**Document excerpt**.
>>>>
A Philly Wedding

Back in late June, DH and I traveled east to attend a wedding in Philadelphia, and EH spent his first overnight with his Grandpa and Grandie.  It was a rare full night of being baby-free and although I missed the little guy,  I have to admit it was nice.

We checked into our hotel - the Villanova Conference Center - which was in a simply gorgeous area, and had a little over an hour to spare so we took a quick walk around the grounds, and checked out the fountain that our room overlooked.

Before we knew it, it was time to head to the wedding though, so we jumped in the car and drove to an amazingly beautiful college campus where the bride worked.  Can you imagine getting married on a campus that looked like this? 

And obviously the weather was beautiful that day as well, which was helpful since it was an outdoor ceremony.  They were kind enough to set up the seating in the shade, since it was hella hot that day.
Walking down the aisle
DH did a reading


They're married!

 The ceremony was short and very sweet, and after that we all headed a few yards to the east to the patio area where the cocktail hour was being held. 

It was an awesome space to have a cocktail hour - the patio had a gorgeous garden just off to the right of what you can see in this picture, there was an ample amount of shade (that kept moving, which is why everyone is off to the left in this picture), and bathrooms nearby.  We loved it.

We took some obligatory Hartman couple pictures.

EH's daddy and squinty-eyed mommy

EH's Aunt Lala (trying to hide her enormous baby belly, successfully, I might add) and Uncle Bobo - EH named them himself!
<<<<
**Exercise aim**. In the wedding blog post, what hotel did the couple check into?

**Records supplied**.
>>>>
ordered Zr0.6Ti0.4N in C2/m, (100)-plane biaxial strain: -4.5% / GGA-PBE / DOS within ~0.2 eV of EF: 0.367 states/eV per atom / energy difference ΔE with respect to the unstrained lattice: 88.27 meV/atom / mean in-plane normal stress in the tension-positive convention: -30.50 GPa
DFT results

hexagonal FrScTe₂ (P6₃/mmc) | rVV10 | hole mass (harmonic mean over directions): 0.350 m_e
monoclinic Mg₂AlGaAs₂O₂ (Pc) | optPBE-vdW | hole mass (harmonic mean over directions): 1.697 m_e | energy of mixing from MgGaAsO and MgAlAsO in the Pca21 structure: 0.401 meV/atom
orthorhombic Na₃Br₂Cl (Cmcm) | r²SCAN | hole mass (harmonic mean over directions): 1.363 m_e
hexagonal Sr₃AlPO₃ (P6₃/mmc) | mTASK (remark: doubtful) | hole mass (harmonic mean over directions): 1.085 m_e
PtS2Cl2 (C2/m) | vdW-DF-cx (remark: doubtful) | hole mass (harmonic mean over directions): 0.561 m_e
rhombohedral CsBiS₂ (R3m) | GGA-PBEsol | hole mass (harmonic mean over directions): 1.397 m_e | shear modulus (Hill average): 20.80 GPa | Young's modulus (Hill average): 53.23 GPa | elastic constant C11: 65.36 GPa | elastic constant C12: 25.94 GPa
MgSc2SnN4 (I-42m) | TASK | hole mass (harmonic mean over directions): 1.585 m_e
orthorhombic HgZn₄Se₄Te (Imm2) | r²SCAN | hole mass (harmonic mean over directions): 0.230 m_e
monoclinic Li₂SiSe₃ (Cc) | r2SCAN+D3(BJ)-ATM (remark: doubtful) | hole mass (harmonic mean over directions): 0.754 m_e
triclinic Sr₂Al₄Te₅Se₃ (P1) | GGA-PBEsol | hole mass (harmonic mean over directions): 0.597 m_e | shear modulus (Hill average): 16.99 GPa | Young's modulus (Hill average): 42.62 GPa | highest zone-centre vibration of the computed cell: 391.6 cm⁻¹ | energy of mixing from SrAl2Te4 and SrAl2Se4 in the P4/nbm structure: 16.85 meV/atom | Poisson's ratio (Hill average): 0.254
<<<<
**Written answer**. The Villanova Conference Center.